I admit that I haven’t completely severed my Facebook connection. I didn’t delete my entire account. But about a month and a half ago, I deleted the app from my phone and I feel great about it. In that time, I’ve checked in once from my laptop. I responded to some messages, mainly to let people know how to contact me. But my one visit confirmed how little I was missing. Oh, a bunch of people bitching, interspersed with ads for some product that I talked about this morning at breakfast and is now somehow in my feed? Well, how could I ever live without that?

My derision came slowly and then all at once. At some point, I began to feel embarrassed about my own posts. Not because I was going overboard on duck-face skinny-arm selfies (impossible), but because I took a step back and examined my own motivations for posting anything in the first place.

For example, a few months ago I ran a 5K and finished 7th out of 567. After the race I was about to post something on Facebook, but at the last moment I thought, “Who cares?” And I realized that maybe three people might, so I texted them. It turned out I still overestimated my audience. Another one: Behind some coats on the hooks near our front door, I found the Foxwoods Poker Room windbreaker that I won years ago after taking down David Wade in a charity tournament. Although I’ve never worn the thing, it somehow ended up occupying prime coat-hook real estate near the front door, as if I might at any moment zip it up and stride out to scare up a game of Texas Hold ’em. That struck me as suitably preposterous to warrant a post, but then I thought: Nah. I don’t need to remind David Wade about his disastrous failed bluff against my pair of queens. That’s what my annual “Season’s Beatings!” Christmas card is for.

That’s not how Facebook works. It’s all polemic blind rage. It makes you disenchanted.

So, on one side of the Facebook equation, I realized my own posts were dumb. On the other side, I realized that other people’s posts tended to make me like them less. I’m talking about people I know for real. Pre-Facebook, if I got insight into anyone’s profound personal beliefs, it would’ve been in the context of a live conversation, with all the nuance that entails. You could say, “I agree with the first part of what you said, but not the second part.” That’s not how Facebook works. It’s all polemic blind rage. It makes you disenchanted with humanity. It’s a rank sewer of naked invective, savage personal attacks and disgusting racial animus—and that’s just the comments on a pingpong table I’m trying to sell.

But if the atmosphere is poisonous, at least the company itself is totally evil. Let’s see: undermining democracy, enabling genocide in Myanmar, selling your personal information to bad actors, allowing regular data breaches, faking audience numbers for ad-revenue purposes, secretly lobbying to escape punishment and lying about all of it, constantly. As an added bonus, Facebook is a gigantic blood-sucking parasite on the magazine business, siphoning billions of dollars in ad money without creating anything. It’s all worth it, though, when I get to hear what my uncle thinks about abortion.

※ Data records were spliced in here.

DFT results

| compound | space group | system | method | remark | result | measured |
|---|---|---|---|---|---|---|
| K3P4F3 | P2/m, No. 10 | - | DFT (r2SCAN) | - | volume per atom 18 Å³/atom | - |
| Y2O2Te | I4/mmm, No. 139 | - | DFT (r2SCAN) | - | volume per atom 19 Å³/atom | - |
| TiK2O2S | C2/c, No. 15 | - | hybrid DFT (HSE06) | - | volume per atom 20 Å³/atom | - |
| alpha-Al4SiC4 | - | - | DFT (r2SCAN) | - | theoretical Eg 0.6 eV | band gap = 2.5 eV (hexagonal wurtzite-type Al4SiC4, phase modulated spectroscopic ellipsometry) |
| SnBa | Cmcm, No. 63 | - | DFT (r2SCAN) | - | lowest principal value of ρe-ph at 300 K from the r2SCAN functional 38.81 uOhm cm; ρ_max/ρ_min over crystal directions in r2SCAN 7.85; phonon contribution to the electrical resistivity at 77 K (Ziman formula) 14.46 uOhm cm; phonon-limited temperature coefficient of resistivity α (r2SCAN, 300 K) 0.34 % per K; electron transport lifetime τtr at 300 K (Drude model, r2SCAN) 26.8 fs; plasma energy ħω_p (r2SCAN) 1.64 eV | - |
| SnAlAgSe4 | I-4, No. 82 | - | DFT (r2SCAN) | - | mass density 4.94 g/cc; decomposition energy ΔEd (compound minus competing phases) 7 meV per atom; E_coh 3.43 eV per atom | - |
| ZnAlSbSe | Pmm2 | - | hybrid DFT (HSE06) | - | E_form -0.6 eV per atom | - |
| Pd4PbAs3 | Imm2 | - | r2SCAN, from the optical spectrum | - | plasma frequency of the conduction electrons 4.15 eV | - |
| LuAuGe | P63mc | - | isotropic Eliashberg theory in PBEsol | - | isotropic Migdal–Eliashberg critical temperature 0.0 K | - |
| Sr3Cu3Zn | R3m | - | DFT (r2SCAN) | - | mass density 4.39 g/cc; decomposition energy ΔEd (compound minus competing phases) 21 meV per atom; E_coh 2.75 eV per atom; total density of states (TDOS) at EF 0.57 per eV per atom | - |
| ZrGeO3 | R-3, No. 148 | - | DFT (r2SCAN) | - | effective mass of electrons 1.44 m_0 | - |
| SrGeS2 | C2/m, No. 12 | temperature: 300 | Boltzmann equation in PET-MAD (on a structure that the potential relaxed and DFT didn't) | - | average κL at 300 K (MLIP, BTE) 3.60 W/m·K; maximum directional lattice thermal conductivity κ_lat at T = 300 K (BTE with MLIP force constants) 5.20 W/m·K; lattice contribution to the thermal conductivity at 300 K, minimized over direction (Boltzmann equation, ML interatomic potential) 2.00 W/m·K; κL anisotropy (max/min) at 300 K from the phonon BTE with an ML potential 2.63; κL,avg (300 K, isotopically pure, BTE, MLIP) 3.60 W/m·K; mean frequency-normalised phonon linewidth at 300 K from MLIP-based Boltzmann transport 2.0 % | - |
| NASICON-type NaTi2As3O12 | - | - | r2SCAN with independent particles and HSE06's gap, at long wavelengths | - | static birefringence Δn (IPA) 0.001; static refractive index in the independent-particle approximation 1.83 | - |
| RhSb | Pnma | - | r2SCAN+rVV10 | - | mass density 10.13 g/cc; decomposition energy ΔEd (compound minus competing phases) -76 meV per atom; E_coh 4.84 eV per atom; total density of states (TDOS) at EF 0.36 per eV per atom | density = 10.27 g/cm³ (X-ray density) |
| PaKF6 | R-3, No. 148 | - | DFT (r2SCAN) | - | maximum phonon frequency ω_max at the Gamma point (no NAC) 590 cm-1; differential Raman cross-section per unit volume of the most intense peak between 120 and 400 cm⁻¹ 31.1 10⁻⁹ per cm and steradian; total Raman efficiency S_tot in the 120–400 cm⁻¹ window without LO lines 59.2 10⁻⁹ per cm and steradian; integrated intensity of the strongest Raman peak between 120 and 400 cm⁻¹ relative to the whole spectrum 21 % | - |
| KAsF6 | R3m, No. 160 | - | r2SCAN+rVV10 | - | mass density 2.94 g/cc; E_coh 3.81 eV per atom | - |
| Tc5Si3 | I4/mcm, No. 140 | - | r2SCAN, from the Fermi surface | - | mean free-carrier plasma frequency ωpl 2.92 eV | - |
| Lu3ScPb2Te2 | R-3m | - | DFT (r2SCAN) | - | mass density 9.10 g/cc; decomposition energy ΔEd (compound minus competing phases) 28 meV per atom; E_coh 4.37 eV per atom; total density of states (TDOS) at EF 0.15 per eV per atom | - |
| Co2SrGeSi | I4mm, No. 107 | - | DFT (PBEsol) | - | lowest principal resistivity ρ_min at 300 K (phonon scattering only) 12.72 uOhm cm; electrical resistivity anisotropy ratio (max/min) 1.68; phonon contribution to the electrical resistivity at 77 K (Ziman formula) 2.67 uOhm cm; phonon-limited temperature coefficient of resistivity α (300 K) 0.37 % per K; Drude relaxation time at 300 K 22.0 fs; PBEsol plasma energy 3.58 eV | - |
| HgAl2Te4 | I-4 | - | DFT (r2SCAN) | - | high-frequency dielectric constant ε∞ (r2SCAN) 8.28 | - |
| SnSr3Se2S2 | Fmm2, No. 42 | - | hybrid DFT (HSE06) | - | theoretical smallest direct gap 1.71 eV; theoretical Eg (with SOC) 1.57 eV; mass density 4.36 g/cc; decomposition energy ΔEd (compound minus competing phases) 30 meV per atom | - |
| Rb2Sn2O3 | R-3m | - | DFT (r2SCAN) | without LO-TO splitting | highest phonon wavenumber at q = 0 (without LO–TO splitting) 697 cm-1 | - |
| LiAu3Al4Ge | Imm2 | wavelength: 633, thickness: 10 | DFT (PBEsol) | - | minimum plasma energy over polarizations 5.57 eV; ratio of the second-largest to the largest principal plasma energy 0.95; reflectivity R(λ = 633 nm) 67 %; plasmonic FOM (−Re ε/Im ε) at 633 nm 0.92; lightness in CIE L*a*b* colour space 81; a* (CIE 1976 L*a*b*) 6 | - |
| LaRh4H6 | P-6m2 | - | DFT (r2SCAN) | - | volume per atom 10 Å³/atom | - |
| PtNdAsO | P4/nmm, No. 129 | - | r2SCAN+rVV10 | 4f moments left out | net spin moment 0.0 Bohr magnetons per atom | - |
| Li4P | I41/amd, No. 141 | - | DFT (r2SCAN) | - | maximum on-site magnetic moment 0.08 μ_B; magnetisation μ0M 0.10 T; unsigned degree of spin polarisation at EF 18 %; energetic preference for ferromagnetism over the lowest-lying alternative ordering 38 meV per magnetic atom | - |
| Bi4Cl3F | Cm | - | r2SCAN+D4 | - | E_form -0.9 eV per atom | - |
| MgCa3Si2 | Pmc21, No. 26 | - | r2SCAN+rVV10 | - | electron density-of-states effective mass 1.12 m_0; smallest principal value of the conduction-band effective mass tensor 0.29 m_0; effective electron mass mn* in the direction of largest mass 2.93 m_0; interband spacing to the next-higher band at the electron band edge 0.68 eV; density of states effective mass of holes mdh 0.54 m_0; minimum eigenvalue of the hole effective-mass tensor 0.17 m_0 | - |
| Au2CaSi2 | I4/mmm, No. 139 | - | DFT (r2SCAN) | - | mass density 8.63 g/cc; E_coh 4.16 eV per atom; total density of states (TDOS) at EF 0.26 per eV per atom | - |
| In3Ta3O12B2 | P-62m, No. 189 | - | r2SCAN+rVV10 with independent particles and HSE06's gap, at long wavelengths | - | static birefringence Δn (IPA) 0.031; static refractive index in the independent-particle approximation 2.28 | - |
| ilmenite SnZnO3 | - | - | DFT (r2SCAN) | - | volume per atom 11 Å³/atom | - |
| W2Nb2MgO12 | R3, No. 146 | - | DFT (r2SCAN) | - | static dielectric constant κ 116 | - |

I’ll admit that my Facebook abstinence has caused inconveniences. I couldn’t RSVP for a party at my own house (my wife has not joined my purge). There are neighbors who I can only reach through Messenger. I have a fan page somebody set up so I could share my work, except at first I was too lazy and now I’m philosophically opposed. And I do miss the esoteric interest groups. Sorry, fellow GEM car owners. But we’ll find some other way to talk about our nerdmobiles.

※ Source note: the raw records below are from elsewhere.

1. Al7GaN8 (space group #8), As_N, ordered alloy, substitution at a 2a site surrounded by 3 aluminum and 1 gallium atoms, on average 1.91 Å away: DD-RSH-CAM trap level E_t − E_v (+1/0) 1.71 eV, trap depth E_c − E_t (+1/0) 4.27 eV
2. reaction ClCN(g) + e⁻ → CN⁻(g) + Cl(g), parent molecule: cyanogen chloride: B2GP-PLYP-D3(BJ)//ωB97X-D3(BJ) (remark: not checked against measurements) thermochemical onset at 0 K 0.48 eV
3. HfZrO4 (space group Pc), Mg on Hf's site next to interstitial H, an ordered alloy, in its lowest form at each charge: DD-r²SCAN (remark: not checked against measurements) lowest principal elastic dipole moment at charge -1 and E_F = E_v (positive sign: defect expands the lattice) 0.0 eV, middle eigenvalue of the elastic dipole tensor, charge state -1, E_F at the valence band maximum (positive for lattice expansion) 2.5 eV, largest elastic dipole eigenvalue at charge -1, Fermi energy at the valence-band maximum (positive if the lattice expands) 5.4 eV
4. O vacancy near the amorphous ZrO2/amorphous Al2O3 interface, 5.6 Å into the amorphous ZrO2 from interface 2, site bonded to 3 Zr, E_F at the VBM of amorphous ZrO2, vs. O2 molecules: HISS (remark: one site in one model; a nearby site is lower; a lower state of another sort isn't counted; not checked against measurements) defect formation energy in charge state +1 2.10 eV
5. the reaction Si(CH3)2(OC(CH3)(CHC(CH3)(O)))* → acac* + Si(CH3)2* on Ni(111), acac: acetylacetonate: harmonic transition-state theory on RPBE//rev-vdW-DF2 log10 of the rate constant of the forward reaction in s⁻¹ at 200 °C 6.8, log10 of the rate constant of the forward reaction in s⁻¹ at 300 °C 7.9, log10 of the rate constant of the forward reaction in s⁻¹ at 400 °C 8.7, lg(k_rev/s⁻¹) at 300 °C, site-normalised, unit coverages 8.4
6. polar orthorhombic (Pca21) ZrO2 with Y on 12.5% of the cation sites and Ta on 12.5% of the cation sites, stress-free, one quasi-random Zr24Y4Ta4O64 cell, uniform polarization reversal through the tetragonal structure: r²SCAN+rVV10 mean anion travel with respect to the cation sublattice 0.563 Å, Z* of an anion averaged over its travel -1.97 e
7. O interstitial in amorphous In-Ga-Zn-O (In:Ga:Zn = 1:1:4), at a site where it rests at charge 0 as a peroxide ion, with O bonded to Zn at 2.02 Å, Zn at 2.06 Å, In at 2.62 Å, and O bonded to Zn at 2.03 Å, Zn at 2.05 Å, Zn at 2.10 Å: HISS (remark: a learned potential made the glass; not checked against measurements, and a related check on crystals missed; a single hole may be bound too weakly; one site in one model) correlation energy U including structural relaxation -0.67 eV
8. gas-phase reaction Rh(EtCp)(cod) + H2 → RhH(cod) + EtCpH, cod: 1,5-cyclooctadiene: transition-state theory on ωB97M-V//PBE0-D3(BJ) (remark: not checked against measurements; the saddle lies below the separated products; oxidative addition wasn't searched) log10 of the pseudo-first-order rate constant in s⁻¹ at 100 Pa of co-reactant and 200 °C -14.4, log10 of the pseudo-first-order rate constant in s⁻¹ at 100 Pa of co-reactant and 300 °C -11.2, log10 of the pseudo-first-order rate constant in s⁻¹ at 100 Pa of co-reactant and 400 °C -8.9
9. the reaction IrCp(CO)2* → Ir(CO)2* + (Cp)* on Ir(111): rev-vdW-DF2 (remark: this method missed its lab check) reaction barrier measured from the adsorbed reactant 0.41 eV, saddle-point energy with respect to the gaseous reactant -3.15 eV
10. MoP (space group #187), unsupported nanowire of diameter 1.18 nm with its axis along [0001], made, 24 atoms per unit cell, composition Mo12P12, T = 300 K, transport along the wire axis: PBEsol on rescaled r²SCAN geometries (remark: not checked against measurements) ballistic conductance for a Fermi level shift of -0.2 eV 13.3 G₀, ballistic conductance for a Fermi level shift of -0.1 eV 10.1 G₀, ballistic conductance for a Fermi level shift of +0.1 eV 9.81 G₀, ballistic conductance for a Fermi level shift of +0.2 eV 11.5 G₀
11. monoclinic ZrO2 (space group P21/c), Co on Zr's site, in its lowest form at each charge: DD-r²SCAN (remark: not checked against measurements) trap level E_t − E_v (-1/-2) 2.47 eV, pressure coefficient of the energy separation from the VBM up to the (-1/-2) level 28 meV/GPa, pressure dependence of the (-1/-2) level depth below E_C, d(E_C − E_T)/dP -26 meV/GPa
12. H3PO4-induced splitting of GeF3-OGe(OH)3 (GeO2 model cluster) at its Ge–O bond under aqueous conditions, microsolvated by 3 extra waters, 1 mol/L etchant, associative route, not the most favorable path found: PBE0-D3(BJ)/SMD//B3LYP-D4 (remark: this method missed its lab check; rough, as a constrained structure stands in for a saddle) free energy of activation ΔG_act (25 °C, max. rise from reactants or any prior minimum) 46.7 kJ mol⁻¹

I don’t know how many other people have ditched Facebook, but I do know that its size does not guarantee its future. Ever been to the Wang Theatre? Its namesake was the Zuck of the early tech industry, with a multibillion-dollar company and more than 33,000 employees. But it’s probably been a while since you’ve seen a Wang Laboratories computer—today’s cool tech company is tomorrow’s Myspace. Just ask me: I used to work for Yahoo! And yes, I deliberately constructed a sentence that could have an exclamation point either way.